You have to throw it at the batter, but not hit the batter.  You can't throw it too far away from the batter or too high or too low.  First of all you can't figure out exactly where the ball should go, and even if you could, you could never throw it there.  As luck would have it you throw it and the batter hits it - and gets a home run.  You're humiliated.

So they take you off the pitcher's mound and you are more humiliated.

No runs, no hits, lots of errors.

They make you play first base.  You are on edge.  Poised, waiting.  The ball is hit.  It is coming your way.  You reach for it.  It goes through the glove and hits the ground behind you.  It's humiliating.

You pick up the ball and throw it toward second base.  The runner is now on third.  Humiliating.

So you get put in the outfield.  Thank God!  There you can look at the bees going from one dandelion to the next or the butterfly floating on air.  There is a dog barking across the street and the ice cream truck is jingling along full of Creamsicles.  You see a jet plane in the sky overhead.  You hope this will soon be over.

All of a sudden you hear everyone screaming because whoever was up to bat has hit the ball out beyond the bases somewhere between left field and right field (is there a right field?).  You think they are yelling at you to catch the ball.  You go for it and the other outfielder yells at you to "get out of the way".  It is humiliating.

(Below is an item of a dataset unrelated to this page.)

Relaxed structures: GaAl3O6

In GaAl3O6, one Ga atom in 4 was replaced by Ge or Hg. All runs used one cell of 40 atoms, in which the atoms and the lattice relaxed.

Hg substituting for Ga in GaAl3O6 (R3), 1 in 4, spin-polarized, relaxed in PBEsol (Quantum ESPRESSO):
{"group": "R3", "cell": {"a": 9.768, "c": 13.212}, "sites": [["Al", "3a", 0, 0, 0.1527], ["Al", "3a", 0, 0, 0.6455], ["Al", "3a", 0, 0, 0.8511], ["Al", "9b", 0.0013, 0.4989, 0.8529], ["Al", "9b", 0.0045, 0.503, 0.6465], ["Al", "9b", 0.1688, 0.8302, 0.4856], ["Ga", "9b", 0.1658, 0.334, 0.6928], ["Hg", "3a", 0, 0, 0.372], ["O", "9b", 0.0123, 0.8365, 0.578], ["O", "9b", 0.0141, 0.3376, 0.5829], ["O", "9b", 0.0189, 0.1746, 0.0828], ["O", "9b", 0.021, 0.6783, 0.0811], ["O", "9b", 0.1358, 0.4543, 0.0862], ["O", "9b", 0.1505, 0.0052, 0.7497], ["O", "9b", 0.1663, 0.1592, 0.2411], ["O", "9b", 0.1665, 0.6781, 0.5798]]}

Or, you do fetch the ball from off the ground and now have to not only figure out who to throw it to, but you have to actually throw it in that general direction.  The ball lands on the ground about fifteen feet short.  That's humiliating.

Your team loses by a zillion runs.  It is mostly your fault.  How humiliating.  Everyone tosses the ball back and forth while walking off the ball park.  Someone throws it your way and it hits your chin.  Baseball is humiliating even when the game is over.

That's why I hate baseball.  There, I've said it.  And I look stupid in a baseball cap.

4 comments:

Russ Manley said...

A-FUCKING-MEN!! You described it perfectly, Frank, that was exactly my experience too. This is so good, it deserves to be published somewhere, you should send it to some magazines and see if they will print it.

Next worst is basketball: twice as mysterious, only all the players from your team and the other are all jammed up next to you and running circles around you at the speed of light, all moving in six directions at once and cussing you vehemently with every breath because you MISSED THE DAMN BALL or DROPPED IT or THREW IT TO THE WRONG PERSON and even if you try to hover in one corner and stay out of everybody's way they still damn you unreservedly because YOU AREN'T PLAYING THE GAME which is of course the point, so either way you lose.

Football is not only humiliating but also excruciating until you learn not to actually block anybody but simply let them go right on by. But we could go on down the list, right? . . .

Stan said...

In gym at High School I wasn't even allowed to have a mitt to catch with that's how much I sucked at sports in general. I don't think I was considered a sissy though.
But the worst is when the gym teacher would line us up and designate two super jocks to pick out their teams. Talk about humiliation when I and some other guy was usually left standing there at the very end. I could have rung that gym teachers neck every time this happened.

Cubby said...

I love this post!!

Moving with Mitchell said...

OK. To be honest, you've covered a lot of my feelings about the game when I was a kid. Fortunately, I didn't get as totally humiliated in all those situations because no one would EVER have put ME on the pitcher's mound. And I was always sent someplace in the outfield where, hopefully, no ball would ever be hit. OK. Humiliating. I DO like to go to professional games... at first, although i find myself growing incensed thinking about the millions of dollars these people make. Ah well... (Oh. I also look like crap in a baseball cap.)